1.4.7. at the written direction of the Licensee, delete or return personal data and copies thereof to the Licensee on termination of this Agreement (subject to clause 7.3 of the Subscription Service Specification regarding deletion) unless required by Data Protection Law to store the personal data; and

1.4.8. make available to the Licensee all information necessary to demonstrate its compliance with this clause 15 and Data Protection Law (which shall remain the Company’s confidential information and which the Licensee shall not disclose or use other than to confirm the Company’s compliance with Data Protection Law) and allow for and contribute to audits by the Licensee or the Licensee's designated auditor at the Licensee’s expense, on reasonable written notice during business hours and subject to such reasonable measures as the Company (or any sub-processor) requires in relation to its security and confidentiality requirements and not causing disruption to its business activities.

1.5. The Licensee specifically authorises the appointment of Pulsant and Microsoft Azure as a sub-processors of the Company and generally authorises the Company to appoint further or alternative sub-processors on such sub-processors’ terms of business which incorporate terms which are substantially similar to those set out in this clause. Where the Company appoints or replaces a sub-processor it shall notify the Licensee in advance. If the Licensee wishes to object to such changes, it may do so by providing to the Company written notice of such objection within thirty (30) days of receipt of such original notice. Where the Licensee does not provide written notice of such objection, or continues to use such services following the change, it shall be deemed to have accepted such change. The Company shall remain fully liable for all acts or omissions of any sub-processor engaged by it.

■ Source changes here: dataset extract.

With MACE-MPA-0 (machine-learned potential), we obtain for Zn2ZrTiO6 (space group R-3) (R-3 order with 0% unlike pairs) an enthalpy of formation of -2.6 eV per atom.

1.6. The Licensee acknowledges that it has undertaken all due diligence it considers necessary in advance of entering into this Agreement and is satisfied that the Company meets the requirements of Data Protection Law in respect of its processing under this Agreement, and that any further requests for information, guarantees or assistance in this respect may involve additional costs at the Company’s standard rates in force from time to time.